It hasn’t always gone this way.

My late friend and acute observer of history, Tony Blankley,
noted in his book The West’s Last Chance:

“.....Consider briefly the shocking shift of European
life between the thirteenth and fourteenth centuries.
The thirteenth century experienced warm weather,
bountiful crops; a population that expanded to over
seventy-three million people; the high point of
cathedral building; the founding of the universities;
the flowering of science, theology, mathematics and
literature; and the works of Dante, Roger Bacon, St.
Thomas Aquinas, St. Francis of Assisi, Marco Polo,
and many others......Then the fourteenth century
brought climate change (in the form of a mini Ice
Age); depressed harvests; the Hundred Years’ War
between England and France; and the Black Death,
which cut Europe’s population by 40 percent, to
about forty-five million....Then within decades,
Europe rejuvenated itself once again and exploded
into its Renaissance, and the age of discovery.....”

The alternating currents of those centuries do not mean
that the same will happen now.

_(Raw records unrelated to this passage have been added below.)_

# Surrogate-model predictions for real and hypothetical materials

* MnIr2Al4 (space group P4/mbm): ML-r²SCAN magnetization M 0.001 Bohr magnetons per atom
* Y2PdAu3Ge4 (space group P-1): ML-r²SCAN interband contribution to ε_2 at 1 eV 31.5
* rhombohedral K21Ta7PbSe21S8 (space group R3m): ML-r²SCAN+rVV10 shifted to the HSE06 gap ordinary refractive index at 589 nm 2.19
* tetragonal Ca5MgO6 (space group P4/mbm): ML-r²SCAN+rVV10 largest phonon frequency in the Brillouin zone 603 cm^-1
* rhombohedral ScInO3 (space group R-3), nickel at the scandium position: ML-DD-RSH-CAM (remark: further charges may be stable) (0/1-) defect level below the bottom of the conduction band 3.43 eV
* monoclinic Cu8CaO9 (space group C2/c): ML-HSE06 largest atomic magnetic moment 0.66 Bohr magnetons
* monoclinic Ca5YTe6 (space group C2/m): ML-r²SCAN+rVV10 C33 74 GPa
* CuCoPdO4 (space group Imma): ML-r²SCAN electronic band gap at the r2SCAN level without SOC 0.21 eV
* hexagonal ScC6As (space group P63mc): ML-HSE06 estimated E_g^dir 3.01 eV
* monoclinic Sr3SnSe2Te2 (space group Cm): ML-r²SCAN+rVV10 magnetization M 0.000 Bohr magnetons per atom
* HfRhSb (space group F-43m): ML-r²SCAN energy separation to the next conduction band 0.71 eV
* cubic La4PbBi3 (space group Pm-3m): ML-r²SCAN N(E_F) with SOC 0.455 per eV per atom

Nor is History an academic
mathematician. Our dating system of centuries and
millennia is quite subjective. Nature gives us days,
seasons, and years, but decades and centuries are our
own decimal contrivances.

I suggest that these events which we live through, good or
bad, are only station stops on a very long journey whose
destination is unknown. Unlike on a train, ship or
airplane, our speed of travel in the centuries changes all
the time.

But how much faster can we, or should we, go?